Using the right triangle proof, please answer these short questions.
(a) Which segment is the diameter of the circle?
(b) What reason is given in brackets for $\angle APB=90°$?
(c) Which equality is labeled equation $\left(4\right)$?

---------- SOURCE TEXT ----------

Question

In a right triangle $ABC$ in which $\angle B=90°$, a circle is drawn with $AB$ as diameter intersecting the hypotenuse $AC$ at $P$. Prove that the tangent to the circle at $P$ bisects $BC$.

Answer 1

Step 1: Drawing the diagram

Given: $AB$ is the diameter of the circle.

$PQ$ and $BQ$ are tangents drawn from an external point $Q$.

Let's draw the figure.

From the figure,

$PQ=BQ$ …………$\left(1\right)$ [ Length of tangents drawn from an external point to the circle are equal ]

$\angle PBQ=\angle BPQ$ [ In a triangle, equal sides have equal angles opposite to them ]

$\angle APB=90°$ [ Angle in a semi-circle is right angle ]

$\angle APB+\angle BPC=180°$ [ Linear pair ]

$$\begin{gathered} \angle BPC=180°-90° \\ \angle BPC=90° \end{gathered}$$

Step 2: Prove the statement

In$∆BPC,$

$\angle BPC+\angle PBC+\angle PCB=180°$ [ Angle sum property ]

$\angle PBC+\angle PCB=180°-90°$

$\angle PBC+\angle PCB=90°$……………$\left(2\right)$

Now,

$\angle BPC=90°$

$\angle BPQ+\angle CPQ=90°$……………$\left(3\right)$

From, equation $\left(2\right)$ and equation $\left(3\right)$, we get

$$\begin{gathered} \angle PBC+\angle PCB=\angle BPQ+\angle CPQ \\ \Rightarrow \angle PCQ=\angle CPQ \end{gathered}$$ $\left[\because \angle BPQ=\angle PBQ,\angle PCB=\angle PCQ,\angle PBQ=\angle PBC\right]$

In $∆PQC,$

$\angle PCQ=\angle CPQ$

$\Rightarrow PQ=QC$……………$\left(4\right)$

From, equation $\left(1\right)$ and equation $\left(4\right)$, we get

$BQ=QC$

Thus, the tangent at $P$ bisects the side $BC.$

---------- DATASET CONTENT ----------

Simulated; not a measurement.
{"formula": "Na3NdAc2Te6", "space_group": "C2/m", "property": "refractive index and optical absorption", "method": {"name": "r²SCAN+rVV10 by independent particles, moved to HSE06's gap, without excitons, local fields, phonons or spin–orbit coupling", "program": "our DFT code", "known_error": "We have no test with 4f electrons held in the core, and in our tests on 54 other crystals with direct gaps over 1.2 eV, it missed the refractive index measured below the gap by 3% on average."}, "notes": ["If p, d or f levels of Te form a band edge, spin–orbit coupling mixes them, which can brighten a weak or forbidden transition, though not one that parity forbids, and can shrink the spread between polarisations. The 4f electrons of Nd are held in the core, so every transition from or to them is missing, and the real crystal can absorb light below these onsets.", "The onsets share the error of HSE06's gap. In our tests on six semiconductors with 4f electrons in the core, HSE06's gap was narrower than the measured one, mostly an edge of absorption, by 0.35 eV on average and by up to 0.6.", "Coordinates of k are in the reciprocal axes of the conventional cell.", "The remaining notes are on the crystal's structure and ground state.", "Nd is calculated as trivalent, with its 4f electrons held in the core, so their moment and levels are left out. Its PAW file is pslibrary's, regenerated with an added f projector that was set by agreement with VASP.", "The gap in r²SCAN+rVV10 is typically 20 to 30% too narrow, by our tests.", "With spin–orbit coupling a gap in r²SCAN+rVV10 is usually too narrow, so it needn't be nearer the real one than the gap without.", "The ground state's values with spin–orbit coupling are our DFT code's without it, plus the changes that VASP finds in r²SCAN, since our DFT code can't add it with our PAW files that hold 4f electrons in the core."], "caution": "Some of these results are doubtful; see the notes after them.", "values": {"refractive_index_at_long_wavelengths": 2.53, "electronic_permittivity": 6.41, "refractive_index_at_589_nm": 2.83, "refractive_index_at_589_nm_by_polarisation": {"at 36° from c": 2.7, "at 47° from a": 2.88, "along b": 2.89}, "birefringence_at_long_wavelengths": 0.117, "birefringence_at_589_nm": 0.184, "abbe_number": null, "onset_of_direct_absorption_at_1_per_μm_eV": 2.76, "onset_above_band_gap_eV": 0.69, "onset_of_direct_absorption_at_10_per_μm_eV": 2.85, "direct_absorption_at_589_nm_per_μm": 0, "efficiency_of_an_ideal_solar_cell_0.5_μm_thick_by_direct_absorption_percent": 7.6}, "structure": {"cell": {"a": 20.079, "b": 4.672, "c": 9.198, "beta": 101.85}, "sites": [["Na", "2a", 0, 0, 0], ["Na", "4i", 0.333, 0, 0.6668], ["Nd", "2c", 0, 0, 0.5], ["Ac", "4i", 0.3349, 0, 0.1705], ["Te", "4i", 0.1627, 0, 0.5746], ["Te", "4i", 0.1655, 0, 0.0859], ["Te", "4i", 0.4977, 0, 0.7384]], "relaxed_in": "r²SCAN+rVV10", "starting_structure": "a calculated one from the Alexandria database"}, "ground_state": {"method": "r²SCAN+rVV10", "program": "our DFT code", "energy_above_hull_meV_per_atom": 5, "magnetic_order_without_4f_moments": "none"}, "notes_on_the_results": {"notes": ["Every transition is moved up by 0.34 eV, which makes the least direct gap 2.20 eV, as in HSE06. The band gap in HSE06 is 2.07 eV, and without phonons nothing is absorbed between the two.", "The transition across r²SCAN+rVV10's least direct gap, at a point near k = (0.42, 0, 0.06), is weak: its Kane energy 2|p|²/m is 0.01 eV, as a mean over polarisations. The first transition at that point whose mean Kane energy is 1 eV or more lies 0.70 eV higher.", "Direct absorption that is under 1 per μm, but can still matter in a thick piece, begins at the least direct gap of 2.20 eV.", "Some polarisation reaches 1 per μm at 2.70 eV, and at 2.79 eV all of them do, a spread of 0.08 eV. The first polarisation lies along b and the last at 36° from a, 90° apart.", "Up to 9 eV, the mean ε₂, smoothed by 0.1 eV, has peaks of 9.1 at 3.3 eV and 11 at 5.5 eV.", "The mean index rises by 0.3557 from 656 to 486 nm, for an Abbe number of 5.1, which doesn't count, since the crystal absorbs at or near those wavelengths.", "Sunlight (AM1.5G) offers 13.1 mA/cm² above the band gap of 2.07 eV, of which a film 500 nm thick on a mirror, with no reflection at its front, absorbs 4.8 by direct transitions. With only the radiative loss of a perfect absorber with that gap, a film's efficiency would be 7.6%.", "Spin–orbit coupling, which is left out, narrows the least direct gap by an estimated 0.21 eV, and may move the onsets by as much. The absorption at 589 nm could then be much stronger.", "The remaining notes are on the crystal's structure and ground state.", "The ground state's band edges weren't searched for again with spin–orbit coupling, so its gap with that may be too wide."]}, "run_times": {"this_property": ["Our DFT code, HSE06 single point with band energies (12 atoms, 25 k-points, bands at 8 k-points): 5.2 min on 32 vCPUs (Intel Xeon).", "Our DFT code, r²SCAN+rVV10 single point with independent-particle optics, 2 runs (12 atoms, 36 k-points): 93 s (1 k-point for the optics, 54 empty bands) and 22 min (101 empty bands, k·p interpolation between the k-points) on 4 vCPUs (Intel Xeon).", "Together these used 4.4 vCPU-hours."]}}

----------

__OUTPUT FOR THIS TASK__:
(a) $AB$
(b) Angle in a semi-circle is right angle
(c) $PQ=QC$